I shift in my seat, switching one crossed leg for the other when I observe the flutter of a beautiful mid-length, navy blue, pleated skirt. As I scan up to drink in the rest of the splendor that was this unusually elegant outfit for a Saturday at an African hair braiding salon, I take mental note of each pointed piece. Navy pleated skirt, navy and marigold paisley print blouse, extraordinary naturally long red nails, snow white full beard, deep brown hair with a circular revelation of a pale scalp.
It took a moment for me to piece everything together, for each of the pieces to fall into place as one whole story. Then understanding washed over me: this may be a transgender, gender-expansive, and/or nonbinary person.
Do not misunderstand: The presence of a queer person was not surprising. I was simply taken aback by seeing a white individual who presents in this particular way in a Black beauty salon.
I am not sure who originally made this observation, but it could be said that for Americans, 11:00am is the most segregated hour of the week. I venture to add to that the idea that churches, beauty salons, and barbershops are the most segregated places in the country. Of course, some of this segregation was forced and institutionalized, but some of it is the result of circumstance and familiarity.
History aside, it’s not every day that you see a white person enter into an African-owned salon that specializes in braided styles (with the exception of an occasional Caribbean-bound spring-breaker ::insert eyeroll here::). Rarer still is the sight of someone who presents as someone possessing enough testosterone to produce a Santa-esque beard who is dawning quintessentially feminine attire in such surroundings.
Despite my waxing historical in this post, I don’t know that my immediate thoughts ran quite as deep. In the moment I simply thought to myself “Hm. Maybe they are here to get a fun new do for Pride.”
I restarted the episode of Bullseye with Jesse Thorne where he interviews George Clinton (what a great listen!) but continued to keep my eyes trained on my periphery. As a lifelong champion of the underdog and the outsider, I am always sensitive to the presence of minorities in a room in case I need to intervene in an instance of injustice. Usually, I am on the lookout for outsiders coming into the salon to harass these women from the Continent (it hasn’t happened thus far), but that they became the majority.
As I watched my heart warmed as I watched the owner sweetly crouch down to talk to this person, making sure she understood what kind of style they were looking for. She looked in their eyes and took their hands in hers. Other stylists checked in on them to make sure they were okay and to see if they needed anything. People made sure this person knew they were seen and welcomed in this space.

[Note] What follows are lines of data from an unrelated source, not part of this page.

First-principles data

Q: What does MACE-MPA-0 (machine-learned potential) give for Sn2Si3C2Ge3 in I-4m2 (remark: doubtful: it relaxed to a cell whose proportions differ from the given one's by over 8%; without LO-TO splitting)?
A: The highest-frequency Γ mode without LO–TO splitting is 521 cm⁻¹.

Q: What does PET-OMAD-S (machine-learned potential) give for SrCa$_2$MgAu$_4$ in R$\bar{3}$m, No. 166 (remark: without LO-TO splitting)?
A: The highest-frequency Γ mode without LO–TO splitting is 236 cm⁻¹.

DFT results

Calculations on an unsupported 5-cation-layer (111) slab cleaved from ferroelectric o-Hf$_{0.5}$Zr$_{0.5}$O$_{2}$ (Pca21) (1×2 slab, polar along c, layer-by-layer Hf/Zr ordering, each 91 Å² cell carrying 3 added F⁻ on its positive face and 3 F in place of O on its negative face) with one-shot HSE06 on r²SCAN+rVV10 orbitals and geometries (remark: not checked against measurements) yield an energy of the crystal that it was cut from relative to the bulk monoclinic (P21/c) phase of 66.1 meV per cation and a change in ionisation energy from the bare film (from the bulk band edge, mean of both faces) of -0.38 eV. Calculations on an isolated HfO$_{2}$(011) slab of 5 cation layers cleaved from the bulk polar orthorhombic Pmn21 phase (indexed to lattice parameters 3.4, 5.1 and 3.8 Å, each 43 Å² cell with 1 additional F⁻ on the positive surface and an equal number of F on O sites of the negative surface) with one-shot HSE06 on r²SCAN+rVV10 orbitals and geometries (remark: not checked against measurements) yield an energy of the crystal that it was cut from relative to the bulk monoclinic (P21/c) phase of 136.2 meV per cation. With PBEsol on r²SCAN+rVV10 geometries, we obtain for an unsupported 8-cation-layer (101) slab cleaved from ferroelectric o-ZrO$_{2}$ (Pca21) (polar axis: c, cell: 1x2 (74 Å²), positive face: F⁻ added, negative face: F replaces O, 1 of each per cell) (remark: not checked against measurements) an energy of the crystal that it was cut from relative to the bulk monoclinic (P21/c) phase of 52.3 meV per cation and a vacuum level at the polarization's positive face minus that at its negative face of -0.12 eV.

First-principles data

With PBE, we obtain for Be₂F₆Zn in C222, #21 a computed bandgap of 5.96 eV.
Calculations on the GaSb(110) surface (thickness t = 6.5 Å) with HSE06 yield an ionization potential of 4.89 eV. As measured, it has an ionisation energy of 4.76 eV (single crystal, (110) face, photoelectric threshold).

Simulation summary

amorphous InGaZnO4, O atom (bonded to 4 Zn; 2.90 Å from the defect) at interstitial H (charge -1; as H on metal; nearest metals Zn at 1.7 Å, In at 1.9 Å, Zn at 2.4 Å, In at 3.1 Å and Ga at 3.5 Å) | r2SCAN meta-GGA (remark: not checked against measurements; a learned potential made the glass; usually not the lowest form at this charge; without the cell's charged background, about 0.2 eV higher per unit of positive charge; with the core hole its sign may differ) | initial-state O 1s binding-energy shift (relative to its element's mean in the defect-free film): -0.09 eV | initial-state O 1s binding-energy shift (relative to the same atom without the defect): -0.19 eV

Calculated properties

According to r2SCAN+rVV10, BaTe3 [P-421m] (at 300 K) has a median phonon MFP for thermal transport of 8.1 nm, a κ-weighted median phonon speed of 1.4 km/s and a τ_median of heat-conducting phonons of 5.8 ps.
According to r2SCAN, YTiSbO6 [P312] (at 300 K) has a median phonon MFP for thermal transport of 41 nm, a κ-weighted median phonon speed of 3.4 km/s and a τ_median of heat-conducting phonons of 11 ps.
At the r2SCAN+rVV10 level, orthorhombic zirconium nitride bromide [#59] (at 600 K) shows a median phonon MFP for thermal transport of 5.0 nm, a κ-weighted median phonon speed of 3.1 km/s and a τ_median of heat-conducting phonons of 1.8 ps.
At the r2SCAN level, tetragonal Al1 Cu1 Mg30 O32 [#123] (at 300 K) shows a median phonon MFP for thermal transport of 150 nm, a κ-weighted median phonon speed of 5.9 km/s and a τ_median of heat-conducting phonons of 28 ps.
According to r2SCAN, cubic Al5 Bi3 O12 [#230] (at 300 K) has a median phonon MFP for thermal transport of 19 nm, a κ-weighted median phonon speed of 2.9 km/s and a τ_median of heat-conducting phonons of 7.6 ps.
At the r2SCAN+rVV10 level, Ag2MgSiSe4 [I-42m] (at 300 K) shows a median phonon MFP for thermal transport of 3.5 nm, a κ-weighted median phonon speed of 1.6 km/s and a τ_median of heat-conducting phonons of 1.8 ps.
At the r2SCAN+U level, orthorhombic Co1 O4 V1 [#63] (at 300 K) shows a median phonon MFP for thermal transport of 93 nm, a κ-weighted median phonon speed of 3.9 km/s and a τ_median of heat-conducting phonons of 22 ps.
At the r2SCAN+rVV10 level, Y2CdS4 thiospinel (at 300 K) shows a median phonon MFP for thermal transport of 130 nm, a κ-weighted median phonon speed of 2.3 km/s and a τ_median of heat-conducting phonons of 56 ps.
According to r2SCAN+U, orthorhombic Cr1 O8 Sr4 Ta1 [#65] (at 300 K) has a median phonon MFP for thermal transport of 19 nm, a κ-weighted median phonon speed of 3.1 km/s and a τ_median of heat-conducting phonons of 6.0 ps.
At the r2SCAN level, orthorhombic As1 P1 Sn1 Zn1 [#24] (at 600 K) shows a median phonon MFP for thermal transport of 290 nm, a κ-weighted median phonon speed of 2.6 km/s and a τ_median of heat-conducting phonons of 110 ps.
At the r2SCAN level, perovskite strontium hafnium sulfide [#62] (at 300 K) shows a median phonon MFP for thermal transport of 29 nm, a κ-weighted median phonon speed of 2.3 km/s and a τ_median of heat-conducting phonons of 11 ps.
At the r2SCAN level, tetragonal As1 Er1 O1 Zn1 [#129] (at 600 K) shows a median phonon MFP for thermal transport of 7.1 nm, a κ-weighted median phonon speed of 2.2 km/s and a τ_median of heat-conducting phonons of 3.5 ps.
At the r2SCAN level, Cs4CaMg3F12 [R-3m] (at 600 K) shows a median phonon MFP for thermal transport of 11 nm, a κ-weighted median phonon speed of 2.2 km/s and a τ_median of heat-conducting phonons of 4.7 ps.
According to r2SCAN+U, triclinic Ni6 O7 [#2] (at 600 K) has a median phonon MFP for thermal transport of 20 nm, a κ-weighted median phonon speed of 3.7 km/s and a τ_median of heat-conducting phonons of 4.9 ps.
According to r2SCAN+rVV10, KMnSb [P4/nmm] (at 300 K) has a median phonon MFP for thermal transport of 30 nm, a κ-weighted median phonon speed of 1.8 km/s and a τ_median of heat-conducting phonons of 14 ps.
At the r2SCAN level, rhombohedral Ir1 Mn1 S3 [#148] (at 600 K) shows a median phonon MFP for thermal transport of 35 nm, a κ-weighted median phonon speed of 2.4 km/s and a τ_median of heat-conducting phonons of 12 ps.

Although I’ve been a loyal patron of this salon for about 3 or 4 years now, I can’t say that I know any of the stylists intimately well. I do know, however, that the group is comprised of several women from a number of African Nations. Some have families with children, some are single and dating. Some are Christian, some practice the Islamic faith. Some are students, others are stay-at-home moms when not at the salon. But they all work hard and do an excellent job.
On this ordinary Saturday that marks the beginning of the national Pride celebration and the 50th anniversary of the Stonewall Riots, I witnessed the best of America. A beautiful woman came to this country years ago and started her own business, where she employs other women. They all do their part to meet client expectations, with no reservation about what that client looks like or who that client loves or how that client identifies.
What I saw in these interactions was humanity. They treated this person the way any person deserves to be treated. They did not blame maltreatment on religion, or hatred on State rights. They simply showed love and received love in return.
As a Christian, I am hurt when I hear other supposed followers of Christ defend degrading comments and disgraceful acts based on an interpretation of one verse about sex. What would happen if we truly lived out the literally hundreds of verses on love? What if we heeded the commandment that God gave to Samuel?
Do not consider his appearance or his height, for I have rejected him. The Lord does not look at the things people look at. People look at the outward appearance, but the Lord looks at the heart. – 1 Samuel 16:7
It takes strength to move thousands of miles from home and embark upon an entrepreneurial venture. It takes strength to succeed in a society that often roots against you. But sometimes it takes strength to simply exist in a world that does not know how to love you.